A welcome suggestion | Daily News

A welcome suggestion

The Traffic Police plays an important role by regulating traffic as well as probing violations of road rules by motorists and pedestrians. They have the power to issue traffic fines and/or produce traffic rule violators in court. This is a very important mechanism to deter motorists from committing repeat offences.

However, there are many complaints from motorists that traffic policemen demand bribes in cash or kind to send them off without writing a ticket or even to write a lesser offence that attracts a lower fine. This is, of course, a violation of the country’s bribery laws. In such a case, both parties are in the wrong – giving a bribe is also illegal and immoral.

Until now, there has been no proper mechanism for the public to complain against such errant police personnel. Traffic Police DIG Ajith Rohana has now requested the public not to hesitate to record and send audio or video clips taken from mobile phones on incidents involving activities of traffic police officers who seek bribes or other favours.

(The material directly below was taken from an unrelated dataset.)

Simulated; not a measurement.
{"formula": "TiO2", "space_group": "I4_1/amd", "property": "a dopant's or impurity's charge states, levels and formation energy", "of": {"defect": "In on Ti's site"}, "series": ["Guests on Ti's site in TiO2 (I4_1/amd)", "In on Ti's site in different crystals"], "results": {"r²SCAN": {"method": {"name": "r²SCAN supercell at one k-point, searched from several starting structures in PBEsol, corrected for its size, and set against HSE06's band edges, with the energies of the states that are stable or nearly so from a larger supercell of 144 atoms", "program": "VASP 6.6.1 for the supercells and the alignment of the band edges, and our DFT code for the host's permittivities, gap in HSE06 and competing phases, with our own scripts for the search, the relaxations and the size correction", "known_error": "As it's run here, 23 levels of single acceptors were 0.20 eV from measured ones on average, or 48% of their mean depth, and mostly too deep. It gave no value for 1 more, which may be the harder ones. The tests of the method as it's run here weren't blind: the calculation, and our rules for which values count, were refined after results on those cases had been seen, though nothing was fitted to them. With earlier builds and no larger supercell, a blind test missed our pass mark on 15 acceptors, whose depths were 0.20 eV from measured ones on average (75% of the mean depth), and mostly too large. Formation energies were checked only for 8 interstitial 3d metals in Si, and were 0.43 eV (16%) from measured ones on average, and mostly too low.", "formation_energies": "They are VASP's, all lowered by 0.04 eV, which is our DFT code's difference from it on single points at a charge of −1, each with its own elements. That is because VASP's PAW files here are lighter. At a charge of +2 the shifted energy still lies about 0.16 eV above our DFT code's."}, "values": {"host_band_gap_in_HSE06_eV": 3.63, "stable_charges": null, "transition_levels": [{"charges": "+1/0", "above_valence_band_eV": null, "below_conduction_band_eV": null}, {"charges": "0/-1", "above_valence_band_eV": 0.85, "below_conduction_band_eV": 2.78}], "formation_energy_with_fermi_level_at_valence_band_top_eV": {"+1": null, "0": 2.49, "-1": 3.34}, "formation_energy_with_fermi_level_in_mid_gap_eV": 1.52, "growth_for_these_energies": {"favours_the_defect": "most", "chemical_potentials_from_elements_at_0_K_eV": {"In": -2.98, "Ti": -7.8}, "in_equilibrium_with": ["O₂ gas at 1000 K and 1 bar", "solid In₂TiO₅ from the Materials Project"]}, "unpaired_electrons": {"+1": 0, "0": 1, "-1": 0}, "capture_of_a_carrier": {"charge_before": 0, "captures": "electron", "zero_phonon_line_eV": 2.78, "relaxation_energy_eV": 1.08, "mean_phonon_energy_meV": 59, "huang_rhys_factor": 18.3, "classical_barrier_to_nonradiative_capture_eV": 0.68, "emission_peak_if_radiative_eV": 1.71, "emission_width_at_300_K_eV": 0.66}}, "bader_charges": {"method": "Bader's partition of r²SCAN's density in our DFT code, on VASP's structures and spins, in units of e. They are usually much smaller than formal charges.", "by_the_cell's_charge": {"+3": {"guest": 2.01, "atom_that_it_replaces": 2.37, "nearest_neighbours": [{"element": "O", "count": 5, "mean_charge": -1.07, "in_the_perfect_crystal": -1.19}]}, "+2": {"guest": 2.02, "atom_that_it_replaces": 2.37, "nearest_neighbours": [{"element": "O", "count": 5, "mean_charge": -1.18, "in_the_perfect_crystal": -1.19}]}, "0": {"guest": 2.06, "atom_that_it_replaces": 2.37, "nearest_neighbours": [{"element": "O", "count": 6, "mean_charge": -1.13, "in_the_perfect_crystal": -1.19}]}, "−1": {"guest": 2.06, "atom_that_it_replaces": 2.37, "nearest_neighbours": [{"element": "O", "count": 6, "mean_charge": -1.2, "in_the_perfect_crystal": -1.19}]}}}, "second_code": {"method": "Our DFT code repeated the stable states in r²SCAN as single points on VASP's structures and spins, with its own PAW files and its own energies of the elements. It 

1.927], [0.0, 5.45, 1.927], [1.927, 6.812, 1.927], [1.927, 2.725, 3.854], [0.0, 9.538, 3.854], [-1.927, 2.725, 3.854], [0.0, 4.088, 3.854], [-0.02, 0.065, 5.746], [-1.906, 6.793, 5.783], [0.018, 5.434, 5.765], [1.904, 6.844, 5.823], [-0.036, 9.603, 7.617], [-0.005, 3.958, 7.608], [-1.869, 8.132, 7.726], [1.803, 8.143, 7.851], [0.302, 5.385, 9.365], [0.241, 9.999, 9.945], [-1.265, 7.291, 9.91], [1.108, 7.598, 10.171], [3.06, 6.612, 10.676], [-1.544, 5.246, 11.069], [1.584, 4.988, 11.443], [1.026, 2.238, 11.586], [-0.406, 3.777, 12.435], [-1.024, 8.954, 12.574], [1.181, 8.948, 12.919], [1.208, 6.506, 13.28], [-2.625, 6.043, 13.317], [-0.542, 2.236, 14.231], [3.008, 4.954, 14.31], [-0.606, 4.948, 14.352], [-0.801, 7.646, 14.397], [1.224, 9.019, 15.744], [1.216, 6.288, 15.797], [-2.641, 6.305, 15.808], [1.21, 3.573, 15.814], [-0.718, 2.218, 17.011], [-0.719, 4.92, 17.078], [-0.705, 7.671, 17.089], [3.139, 4.92, 17.043], [1.214, 9.022, 18.384], [-2.636, 6.299, 18.429], [1.212, 3.572, 18.433], [1.21, 6.297, 18.433], [3.144, 4.938, 19.708], [-0.717, 2.214, 19.682], [-0.718, 4.933, 19.757], [-0.712, 7.65, 19.759], [1.215, 6.3, 21.083], [1.202, 9.02, 21.078], [-2.636, 6.303, 21.064], [1.209, 3.594, 21.08]]}, "structure_relaxed_in_r2scan": {"lattice_angstrom": [[3.854, 5.45, 0.0], [-3.854, 5.45, 0.0], [1.53, -3.237, 37.612]], "species": ["Rh", "Rh", "Rh", "Rh", "Rh", "Rh", "Rh", "Rh", "P", "P", "Ga", "Rh", "Ga", "Rh", "Rh", "Rh", "P", "Ga", "P", "Ga", "Ga", "Ga", "P", "P", "Ga", "P", "Ga", "P", "Ga", "P", "Ga", "P", "Ga", "P", "Ga", "P", "Ga", "P", "Ga", "P", "Ga", "P", "Ga", "P", "Ga", "P", "Ga", "P", "Ga", "P", "Ga", "P", "P", "P", "Ga", "Ga", "Ga", "Ga", "P", "Rh", "P", "Rh", "Rh", "Rh", "P", "P", "Rh", "Ga", "Ga", "Rh", "Rh", "Rh", "Rh", "Rh", "Rh", "Rh", "Rh", "Rh", "Rh", "Rh", "Rh", "Rh", "Rh", "Rh", "Rh", "Rh", "Rh", "Rh", "Rh", "Rh", "Rh", "Rh", "Rh"], "cartesian_positions_angstrom": [[-2.215, 5.441, -15.348], [1.658, 8.125, -15.335], [1.604, 2.716, -15.19], [1.607, 5.486, -15.203], [-0.269, 1.296, -13.827], [-0.452, 6.784, -13.793], [0.079, 9.503, -13.746], [-0.497, 4.054, -13.74], [1.742, 4.134, -13.337], [-2.237, 5.737, -12.91], [1.568, 7.656, -12.747], [-1.109, 8.357, -11.564], [0.203, 3.566, -11.36], [1.713, 5.566, -11.361], [-2.208, 4.103, -11.252], [0.454, 1.196, -11.081], [2.227, 7.505, -10.126], [-0.335, 10.066, -9.862], [-1.705, 7.129, -9.676], [-0.142, 5.442, -9.669], [1.948, 8.186, -7.804], [-1.965, 8.188, -7.605], [0.0, 4.141, -7.682], [-0.026, 9.504, -7.629], [-0.023, 0.018, -5.758], [-1.946, 6.794, -5.744], [0.002, 5.47, -5.759], [1.925, 6.837, -5.828], [1.927, 2.725, -3.854], [0.0, 9.538, -3.854], [-1.927, 2.725, -3.854], [0.0, 4.088, -3.854], [0.0, 0.0, -1.927], [-1.927, 6.812, -1.927], [0.0, 5.45, -1.927], [1.927, 6.812, -1.927], [-1.927, 8.175, 0.0], [0.0, 9.538, 0.0], [-1.927, 2.725, 0.0], [0.0, 4.088, 0.0], [0.0, 0.0, 1.927], [-1.927, 6.812, 1.927], [0.0, 5.45, 1.927], [1.927, 6.812, 1.927], [1.927, 2.725, 3.854], [0.0, 9.538, 3.854], [-1.927, 2.725, 3.854], [0.0, 4.088, 3.854], [-0.03, 0.067, 5.735], [-1.914, 6.795, 5.772], [0.012, 5.437, 5.755], [1.897, 6.85, 5.829], [-0.043, 9.627, 7.625], [-0.029, 3.965, 7.616], [-1.883, 8.154, 7.69], [1.776, 8.131, 7.89], [0.31, 5.383, 9.374], [0.233, 9.968, 9.978], [-1.296, 7.278, 9.851], [1.052, 7.593, 10.251], [3.003, 6.642, 10.726], [-1.543, 5.246, 11.064], [1.613, 4.947, 11.434], [1.027, 2.23, 11.548], [-0.389, 3.776, 12.425], [-1.018, 8.91, 12.589], [1.198, 8.961, 12.928], [1.23, 6.488, 13.272], [-2.627, 6.056, 13.315], [-0.552, 2.244, 14.254], [3.043, 4.929, 14.324], [-0.616, 4.936, 14.342], [-0.74, 7.639, 14.415], [1.242, 9.019, 15.752], [1.247, 6.288, 15.779], [-2.638, 6.309, 15.79], [1.222, 3.564, 15.799], [-0.697, 2.206, 17.036], [-0.699, 4.922, 17.068], [-0.689, 7.676, 17.082], [3.145, 4.926, 17.063], [1.235, 9.018, 18.367], [-2.609, 6.298, 18.408], [1.234, 3.575, 18.409], [1.208, 6.299, 18.416], [3.157, 4.935, 19.693], [-0.708, 2.223, 19.665], [-0.706, 4.934, 19.74], [-0.692, 7.654, 19.738], [1.227, 6.29, 21.069], [1.229, 9.016, 21.053], [-2.633, 6.302, 21.032], [1.215, 3.583, 21.032]]}}], "notes_on_the_results": {"notes": ["in all of its cells the two crystals have mixed, so the interface isn't abrupt: the barrier there is that of the mixed layer found, and not of the contact's own crystal and face, and the interface energy includes the heat of that reaction, as far as this thin cell and short search let it go"]}, "run_times": ["structure search with the learned potential PET-MAD, 6 runs (93 to 204 atoms): 570 to 1,519 s each on 16 vCPUs (AMD EPYC).", "r²SCAN relaxation in our DFT code, 2 runs (93 to 137 atoms): 43 to 217 s each on 16 vCPUs (AMD EPYC).", "r²SCAN single point in our DFT code (137 atoms): 942 s on 16 vCPUs (AMD EPYC).", "r²SCAN single point in our DFT code (93 atoms): 81 s on 16 vCPUs (AMD EPYC)."]}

This is a step in the right direction. With almost everyone having a smartphone and many cars having front dashcams, video evidence can readily be obtained. To be fair, the Police too can record the conversation with the motorist. This way, an independent court or other forum can decide who is wrong and who is right. With the number of “bookable” traffic offences now nearing 35, disputes are bound to be common and video evidence will help resolve any impasse.

It is important that the Traffic DIG has cleared the air on the right of motorists to record their interactions with traffic police officers since there have been a few incidents where the Police had grabbed the cameras/phones of some motorists and motorcyclists. In the light of what the Traffic Chief says, this would be strictly illegal – the Police have no right to stop a recording by a member of the public. Furthermore, dashcams and action cams (worn on top of the helmet) can help the Police in the event of an accident – they can analyse the footage and see which party is responsible for an accident.

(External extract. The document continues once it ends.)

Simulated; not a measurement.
{"material": "amorphous Zn₀.₉Y₀.₁O₁.₀₅ on 4H-SiC", "family": "amorphous insulators on GaN and silicon carbide", "design": {"channel": "4H-SiC", "host": "Zn", "guest": "Y", "share": 0.1, "nitrogen": 0}, "what": "one periodic stack of amorphous Zn₀.₉Y₀.₁O₁.₀₅ and 4H-SiC(0001), with two interfaces", "formula": "Y6Zn55C120H24O76Si120", "method": "Quenched from the melt with the learned potential PET-MAD, and partly relaxed in r²SCAN with the channel's inner planes held. The barriers use this stack's line-up, HSE06 edges for the channel, and dielectric-dependent PBE0 edges for the vibrating glass. The channel is two mirrored halves, whose backs are capped with hydrogen and face each other across a gap.", "check_against_measurements": {"summary": "Barriers for holes were compared with 18 photoemission values from three groups, mostly of simple oxides on GaN. A change of insulator within one group's values was 0.63 eV off, against 1.03 eV for predicting no change, but among the metal oxides alone it was hardly better than predicting no change. Barriers for electrons failed the same check (1.6 eV off, no better than no change), and oxynitrides, the interface's own dipole and the other properties are unchecked.", "properties": {"barrier for holes": {"bar": "missed, with an error in a change of 0.63 eV, where 0.5 was allowed and predicting no change gives 1.03", "least_change_taken_as_resolved": "0.65 eV"}}, "failed": {"barrier for electrons": "an error in a change of 1.63 eV, against a bar of 0.50 and 1.60 for predicting no change"}}, "known_limit": "Against 12 measured cases on GaN and SiC, ten of this method's conduction edges were within about 0.8 eV, as often high as low. MgO's was about 3 eV too low, and that of an oxide of Al and Ti 1.5 eV too high. So a change in the barrier for electrons between insulators was no better than predicting none.", "caveats": ["By our own rule, a cell is partly crystallised if its cations' strongest Bragg peak is over half a perfect crystal's. Glassy ones have 0.15 to 0.4 of it, and some lie between.", "The hybrid's gaps of these glasses can miss those of real films by about 2 eV either way. Silica's is 9.9 eV against a measured 8.9 (Afanas'ev and Stesmans, 2000), and MgO's barriers on GaN are 2.3 eV for holes and 0.1 for electrons, against a measured 1.2 and 2.8 (Supardan and colleagues, 2019)."], "quench_ps": 14.7, "partly_crystallised": false, "strongest_bragg_peak_of_the_cations": 0.212, "barriers_ev": {"electrons": -1.757, "holes": 1.833}, "r2scan_gap_at_one_k_point_ev": 1.126, "largest_force_left_ev_angstrom": 0.037, "structure_from_learned_potential": {"lattice_angstrom": [[9.228, 5.328, 0.0], [-9.228, 5.328, 0.0], [0.0, 0.0, 47.278]], "sites_fractional": [["Si", 0.0024, 0.5056, 0.5798], ["Si", 0.1668, 0.8389, 0.5793], ["Si", 0.0044, 0.0064, 0.581], ["Si", 0.1699, 0.3397, 0.5795], ["Si", 0.3358, 0.6769, 0.5786], ["Si", 0.3355, 0.1734, 0.5803], ["Si", 0.501, 0.5058, 0.5789], ["Si", 0.6697, 0.8386, 0.5813], ["Si", 0.5062, 0.0064, 0.579], ["Si", 0.6654, 0.335, 0.579], ["Si", 0.8362, 0.6731, 0.5791], ["Si", 0.8381, 0.1732, 0.5798], ["C", 0.167, 0.6724, 0.5661], ["C", 0.3362, 0.0058, 0.567], ["C", 0.1695, 0.1718, 0.5668], ["C", 0.3347, 0.5072, 0.566], ["C", 0.5047, 0.8395, 0.5662], ["C", 0.5002, 0.3372, 0.5662], ["C", 0.6687, 0.6722, 0.5666], ["C", 0.8367, 0.0047, 0.5672], ["C", 0.6708, 0.1717, 0.5659], ["C", 0.8339, 0.5033, 0.5666], ["C", 0.0021, 0.8398, 0.5662], ["C", 0.0032, 0.3393, 0.5665], ["Si", 0.1664, 0.6675, 0.5263], ["Si", 0.3337, 0.0011, 0.5266], ["Si", 0.1669, 0.1672, 0.5267], ["Si", 0.3333, 0.5011, 0.5263], ["Si", 0.5014, 0.8344, 0.5264], ["Si", 0.4996, 0.3336, 0.5263], ["Si", 0.667, 0.668, 0.5266], ["Si", 0.8339, 0.0005, 0.527], ["Si", 0.6673, 0.1673, 0.5262], ["Si", 0.8333, 0.5004, 0.5265], ["Si", 0.0003, 0.8347, 0.5264], ["Si", 0.0005, 0.3342, 0.5265], ["C", 0.1667, 0.5, 0.5132], ["C", 0.3333, 0.8333, 0.5132], ["C", 0.1667, 1.0, 0.5132], ["C", 0.3333, 0.3333, 0.5132], ["C", 0.5, 0.6667, 0.5132], ["C", 0.5, 0.1667, 0.5132], ["C", 0.6667, 0.5, 0.5132], ["C", 0.8333, 0.8333, 0.5132], ["C", 0.6667, 1.0, 0.5132], ["C", 0.8333, 0.3333, 0.5132], ["C", 0.0, 0.6667, 0.5132], ["C", 0.0, 0.1667, 0.5132], ["Si", 0.1667, 0.5, 0.4731], ["Si", 0.3333, 0.8333, 0.4731], ["Si", 0.1667, 1.0, 0.4731], ["Si", 0.3333, 0.3333, 0.4731], ["Si", 0.5, 0.6667, 0.4731], ["Si", 0.5, 0.1667, 0.4731], ["Si", 0.6667, 0.5, 0.4731], ["Si", 0.8333, 0.8333, 0.4731], ["Si", 0.6667, 1.0, 0.4731], ["Si", 0.8333, 0.3333, 0.4731], ["Si", 0.0, 0.6667, 0.4731], ["Si", 0.0, 0.1667, 0.4731], ["C", 0.1667, 0.6667, 0.4598], ["C", 0.3333, 0.0, 0.4598], ["C", 0.1667, 0.1667, 0.4598], ["C", 0.3333, 0.5, 0.4598], ["C", 0.5, 0.8333, 0.4598], ["C", 0.5, 0.3333, 0.4598], ["C", 0.6667, 0.6667, 0.4598], ["C", 0.8333, 0.0, 0.4598], ["C", 0.6667, 0.1667, 0.4598], ["C", 0.8333, 0.5, 0.4598], ["C", 0.0, 0.8333, 0.4598], ["C", 0.0, 0.3333, 0.4598], ["Si", 0.1667, 0.6667, 0.4199], ["Si", 0.3333, 0.0, 0.4199], ["Si", 0.1667, 0.1667, 0.4199], ["Si", 0.3333, 0.5, 0.4199], ["Si", 0.5, 0.8333, 0.4199], ["Si", 0.5, 0.3333, 0.4199], ["Si", 0.6667, 0.6667, 0.4199], ["Si", 0.8333, 0.0, 0.4199], ["Si", 0.6667, 0.1667, 0.4199], ["Si", 0.8333, 0.5, 0.4199], ["Si", 0.0, 0.8333, 0.4199], ["Si", 0.0, 0.3333, 0.4199], ["C", 1.0, 0.5, 0.4067], ["C", 0.1667, 0.8333, 0.4067], ["C", 0.0, 0.0, 0.4067], ["C", 0.1667, 0.3333, 0.4067], ["C", 0.3333, 0.6667, 0.4067], ["C", 0.3333, 0.1667, 0.4067], ["C", 0.5, 0.5, 0.4067], ["C", 0.6667, 0.8333, 0.4067], ["C", 0.5, 1.0, 0.4067], ["C", 0.6667, 0.3333, 0.4067], ["C", 0.8333, 0.6667, 0.4067], ["C", 0.8333, 0.1667, 0.4067], ["Si", 1.0, 0.5, 0.3666], ["Si", 0.1667, 0.8333, 0.3666], ["Si", 0.0, 0.0, 0.3666], ["Si", 0.1667, 0.3333, 0.3666], ["Si", 0.3333, 0.6667, 0.3666], ["Si", 0.3333, 0.1667, 0.3666], ["Si", 0.5, 0.5, 0.3666], ["Si", 0.6667, 0.8333, 0.3666], ["Si", 0.5, 1.0, 0.3666], ["Si", 0.6667, 0.3333, 0.3666], ["Si", 0.8333, 0.6667, 0.3666], ["Si", 0.8333, 0.1667, 0.3666], ["C", 0.1667, 0.6667, 0.3533], ["C", 0.3333, 0.0, 0.3533], ["C", 0.1667, 0.1667, 0.3533], ["C", 0.3333, 0.5, 0.3533], ["C", 0.5, 0.8333, 0.3533], ["C", 0.5, 0.3333, 0.3533], ["C", 0.6667, 0.6667, 0.3533], ["C", 0.8333, 0.0, 0.3533], ["C", 0.6667, 0.1667, 0.3533], ["C", 0.8333, 0.5, 0.3533], ["C", 0.0, 0.8333, 0.3533], ["C", 0.0, 0.3333, 0.3533], ["H", 0.1667, 0.6667, 0.3306], ["H", 0.3333, 0.0, 0.3306], ["H", 0.1667, 0.1667, 0.3306], ["H", 0.3333, 0.5, 0.3306], ["H", 0.5, 0.8333, 0.3306], ["H", 0.5, 0.3333, 0.3306], ["H", 0.6667, 0.6667, 0.3306], ["H", 0.8333, 0.0, 0.3306], ["H", 0.6667, 0.1667, 0.3306], ["H", 0.8333, 0.5, 0.3306], ["H", 0.0, 0.8333, 0.3306], ["H", 0.0, 0.3333, 0.3306], ["Si", 0.0005, 0.4965, 0.9997], ["Si", 0.1701, 0.8333, 0.9992], ["Si", 0.001, 0.9987, 0.9999], ["Si", 0.169, 0.3348, 0.0002], ["Si", 0.3343, 0.668, 0.9999], ["Si", 0.334, 0.1662, 0.0007], ["Si", 0.5032, 0.499, 0.0012], ["Si", 0.6651, 0.8288, 0.9985], ["Si", 0.5025, 0.0038, 0.9987], ["Si", 0.6721, 0.3366, 0.9999], ["Si", 0.8349, 0.6668, 0.0001], ["Si", 0.8348, 0.162, 0.9981], ["C", 0.1664, 0.6654, 0.013], ["C", 0.3349, 0.9995, 0.013], ["C", 0.1671, 0.1666, 0.0132], ["C", 0.3355, 0.5014, 0.0134], ["C", 0.5017, 0.8358, 0.0122], ["C", 0.5027, 0.3318, 0.0135], ["C", 0.6687, 0.6667, 0.0135], ["C", 0.8327, 0.9966, 0.0124], ["C", 0.6702, 0.1675, 0.0121], ["C", 0.8361, 0.501, 0.0135], ["C", 0.0032, 0.8335, 0.0127], ["C", 0.9996, 0.3299, 0.0127], ["Si", 0.1664, 0.6664, 0.053], ["Si", 0.3336, 0.9996, 0.0531], ["Si", 0.1664, 0.1665, 0.0532], ["Si", 0.3335, 0.5005, 0.0533], ["Si", 0.5005, 0.8341, 0.0527], ["Si", 0.5007, 0.333, 0.0534], ["Si", 0.6672, 0.6671, 0.0533], ["Si", 0.8329, 0.9995, 0.0527], ["Si", 0.6674, 0.1667, 0.0527], ["Si", 0.8338, 0.5002, 0.0532], ["Si", 0.0006, 0.8332, 0.053], ["Si", 0.9994, 0.3325, 0.0529], ["C", 0.1667, 0.5, 0.0665], ["C", 0.3333, 0.8333, 0.0665], ["C", 0.1667, 1.0, 0.0665], ["C", 0.3333, 0.3333, 0.0665], ["C", 0.5, 0.6667, 0.0665], ["C", 0.5, 0.1667, 0.0665], ["C", 0.6667, 0.5, 0.0665], ["C", 0.8333, 0.8333, 0.0665], ["C", 0.6667, 1.0, 0.0665], ["C", 0.8333, 0.3333, 0.0665], ["C", 0.0, 0.6667, 0.0665], ["C", 0.0, 0.1667, 0.0665], ["Si", 0.1667, 0.5, 0.1065], ["Si", 0.3333, 0.8333, 0.1065], ["Si", 0.1667, 1.0, 0.1065], ["Si", 0.3333, 0.3333, 0.1065], ["Si", 0.5, 0.6667, 0.1065], ["Si", 0.5, 0.1667, 0.1065], ["Si", 0.6667, 0.5, 0.1065], ["Si", 0.8333, 0.8333, 0.1065], ["Si", 0.6667, 1.0, 0.1065], ["Si", 0.8333, 0.3333, 0.1065], ["Si", 0.0, 0.6667, 0.1065], ["Si", 0.0, 0.1667,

The authorities must also explore the possibility of providing Body Cameras at least for Traffic officers. This is already a common practice in many other countries. Then the Police will also be able to record what goes on during a traffic violation stop and produce such evidence in court. If both parties present audiovisual evidence, the court will be able to tell who is telling the truth. The widespread use of Police CCTV vans and fixed CCTV cameras makes motorists think twice before committing an offence and body cameras would increase this awareness further. It is also time that the Traffic Police force is updated with electronic breathalyzers, electronic narcotics use detectors, electronic tint meters and other modern equipment to nab errant motorists.

However, there is absolutely no need for the Police to hide behind trees and bushes to nab unsuspecting motorists. This a highly dangerous practice, because some motorists may not be able to stop their vehicles in time – they may actually hit the pouncing policeman. The Police should be out in the open where the motorists can easily see them – it is only then that fear will be instilled in a motorist who would otherwise try to ignore road rules. The Police must get one thing clear – their primary role is not collecting fines. It is educating the public and creating awareness on the importance of adhering to road rules. In fact, the public has little or no idea of the recently expanded list of traffic offences. The Police must make extensive use of the media to make motorists aware of these changes.

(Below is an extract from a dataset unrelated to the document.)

K; the search lets the outer 3 to 4 Å of each crystal mix, which for a reactive metal can take up most or all of the contact, as that may be only 11 Å thick", "the search is short and can miss the lowest arrangement, and the barriers have no image lowering or band bending", "the k-mesh is shifted to leave out the zone's centre, so states at a band's very edge aren't sampled; a negative barrier means that the Fermi level lies in the band, and its size is rough", "VASP supplied the band edges' small steps from the k-mesh to the true extrema, and the spin–orbit shift", "the two mixed elements' chemical potentials differ as the energies of formation of AlN and GaN do, or as nearly as the contact allows", "in choosing the cells, any more or less N than a stoichiometric face has was priced at whichever end of the semiconductor's range of chemical potentials favours it least", "AlGaN₂ is an ordered crystal, which stands for the alloy with equal parts", "the search could add or remove outer atoms, so the element that meets the contact needn't be the one that usually ends this face"], "caution": "Some of these results are doubtful; see the notes after them.", "electron_barrier_eV": 1.22, "hole_barrier_eV": 2.96, "hse06_band_gap_eV": 4.18, "interface_energy_J_per_m2": 1.06, "interface_energy_with_no_reservoir_J_per_m2": 2.04, "values_are": "means over the cells", "cells_without_a_result": 0, "barrier_standard_error_eV": 0.27, "barrier_standard_error_is": "from the 0.27 eV by which such a contact's cells usually scatter", "chemical_potentials_against_the_elements_eV": {"Al": -2.6, "Ga": -0.65, "N": -0.65, "Ta": -0.19, "Ni": -0.38}, "cells": [{"contact_face": "(110)", "contact_strains_percent": [-0.8, -4.9], "area_angstrom2": 60.0, "formula": "Al28Ga28N65Ni18Ta44", "electron_barrier_eV": 1.22, "hole_barrier_eV": 2.96, "interface_energy_J_per_m2": 1.06, "rough_electron_barrier_at_the_opposite_face_eV": 1.46, "depth_of_the_deepest_atom_whose_bonding_differs_from_the_bulks_angstrom": 5.1, "k_mesh": [4, 4, 1], "largest_force_eV_per_angstrom": 0.05, "relaxation_settled": true, "thickest_mixed_layer_angstrom": 1.3, "contact_atoms": 62, "contact_atoms_over_3.6_angstrom_from_the_semiconductors": 35, "structure_from_the_learned_potential": {"lattice_angstrom": [[-1.573, 8.172, 0.0], [-6.291, -5.448, 0.0], [-0.312, 4.28, 37.651]], "species": ["Ta", "Ta", "Ta", "Ni", "Ni", "Ni", "Ni", "Ni", "Ni", "Ta", "Ta", "Ta", "N", "N", "Ta", "Ta", "Ta", "Ta", "Ta", "N", "N", "N", "N", "N", "N", "N", "Ga", "Ga", "Ga", "Ga", "Ga", "Ga", "Ga", "N", "N", "N", "N", "N", "N", "N", "Al", "Al", "Al", "Al", "Al", "Al", "Al", "N", "N", "N", "N", "N", "N", "N", "Ga", "Ga", "Ga", "Ga", "Ga", "Ga", "Ga", "N", "N", "N", "N", "N", "N", "N", "Al", "Al", "Al", "Al", "Al", "Al", "Al", "N", "N", "N", "N", "N", "N", "N", "Ga", "Ga", "Ga", "Ga", "Ga", "Ga", "Ga", "N", "N", "N", "N", "N", "N", "N", "Al", "Al", "Al", "Al", "Al", "Al", "Al", "N", "N", "N", "N", "N", "N", "N", "Ga", "Ga", "Ga", "Ga", "Ga", "Ga", "Ga", "Al", "Al", "N", "N", "N", "N", "Al", "N", "Al", "Al", "N", "Al", "N", "Al", "N", "Ta", "N", "N", "N", "Ta", "N", "Ta", "N", "N", "Ta", "Ta", "Ta", "Ta", "Ta", "Ta", "Ta", "Ta", "Ta", "Ni", "Ni", "Ni", "Ni", "Ni", "Ni", "Ta", "Ta", "Ta", "Ta", "Ta", "Ta", "Ta", "Ta", "Ta", "Ta", "Ta", "Ta", "Ni", "Ni",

There are other concerns vis-à-vis the Traffic Police. They must leave the traffic lights alone during rush hours instead of turning them off and trying to control the flow of traffic manually. A single policeman cannot regulate a six-way junction manually with any degree of effectiveness. The usual result is a mile-long traffic jam in every direction. On the other hand, traffic lights have been programmed and timed to give all lanes a chance in the most efficient manner. On top of that, they never get tired, angry, sleepy, hungry or distracted.

‘VIP’ convoys are another worrying factor. Only the President and the Prime Minister need motorcades for reasons of security and efficiency. No other person, regardless of stature, needs a motorcade in an environment sans any discernible threat. One feels that these are just for “show” and for intimidating the very voters who made them “people’s representatives”. These VIP drivers have absolutely no regard for road rules, other motorists and of course, for traffic policemen. It is time that they are reined in for the safety of the public at large. And the Traffic Police must be fair to all. We have seen plenty of instances where traffic policemen salute VIPs who run red lights. This kind of servile behaviour has to stop if the Traffic Police is keen to enhance its reputation.